▸ **Exercise instructions**
Every line of the entries below from the one containing "According to lab measurements, Ti2.544Al1.376Ni0.08" to the one containing "According to lab measurements, NdTa7O19", both ends included, must be written out exactly. No other line belongs in the answer.

### Exercise material

Values from experiment

In the laboratory, GaMo4Se8 (Imm2, 35 K) shows a unit cell of a = 7.157 Å, b = 7.218 Å, c = 10.166 Å, 20.20 Å³ per atom.
In the laboratory, KRuF6 (R-3, powder) shows a unit cell of c = 7.41 Å.
According to lab measurements, RbNaO (P4/nmm) has a unit cell of a = 4.093 Å, c = 6.531 Å.
According to lab measurements, CuSeO3 (Pnma, powder, 295 K) has a unit cell of a = 5.964 Å, b = 7.32 Å, c = 5.279 Å.
According to lab measurements, PbGeTeO6 (P312, powder, trigonal layered, ordered Ge/Te octahedra) has a unit cell of a = 5.088 Å, c = 5.448 Å.
In the laboratory, Rb2SeCl6 (Fm-3m) shows a unit cell of a = 9.978 Å, 27.59 Å³ per atom.
In the laboratory, B3H4 (Pna21) shows a unit cell of a = 10.686 Å, b = 8.686 Å, c = 11.351 Å, 9.41 Å³ per atom.
In the laboratory, Mn23C6 (Fm-3m, 298 K) shows a unit cell of a = 10.595 Å, 10.25 Å³ per atom.
According to lab measurements, Sm3GaFeS7 (P63, 293 K) has a unit cell of a = 9.788 Å, c = 6.099 Å.
According to lab measurements, C5H8AgBrN2 (C2/m, 293 K) has a unit cell of 11.50 Å³ per atom.
In the laboratory, HoBi (Fm-3m, 6 K) shows a unit cell of a = 6.21 Å.
In the laboratory, H2C3N (P21/c, 180 K) shows a unit cell of 11.39 Å³ per atom.
According to lab measurements, FeTe0.97Se0.03 (P4/nmm) has a unit cell of a = 3.826 Å, c = 6.275 Å.
In the laboratory, CaNb2O6 (Pbcn) shows a unit cell of a = 14.926 Å, b = 5.752 Å, c = 5.204 Å, 12.41 Å³ per atom.
In the laboratory, Co3ZnV8O16 (Fd-3m) shows a unit cell of a = 8.39 Å.
According to lab measurements, Ta4Ni2C (Fd-3m, powder) has a unit cell of a = 11.61 Å.
According to lab measurements, C8H12N8O5 (P-1, 200 K) has a unit cell of 8.94 Å³ per atom.
In the laboratory, La2Co2Se2O3 (I4/mmm, powder) shows a unit cell of a = 4.072 Å.
In the laboratory, CaZrN2 (Fm-3m, powder, cation-disordered rocksalt) shows a unit cell of a = 4.749 Å.
According to lab measurements, Ti2.544Al1.376Ni0.08 (P63/mmc) has a unit cell of a = 5.783 Å, c = 4.652 Å.
In the laboratory, MgH2C2O4 (P21/c, 250 K) shows a unit cell of 15.20 Å³ per atom.
According to lab measurements, NdTa7O19 (P-6c2, powder, 293 K) has a unit cell of a = 6.223 Å, c = 19.936 Å.
According to lab measurements, CuC6ON2H6I (P21/c, 173 K) has a unit cell of 12.84 Å³ per atom.
According to lab measurements, EuGeS3 (P-1) has a unit cell of c = 11.76 Å.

######

▸ **Task output**
According to lab measurements, Ti2.544Al1.376Ni0.08 (P63/mmc) has a unit cell of a = 5.783 Å, c = 4.652 Å.
In the laboratory, MgH2C2O4 (P21/c, 250 K) shows a unit cell of 15.20 Å³ per atom.
According to lab measurements, NdTa7O19 (P-6c2, powder, 293 K) has a unit cell of a = 6.223 Å, c = 19.936 Å.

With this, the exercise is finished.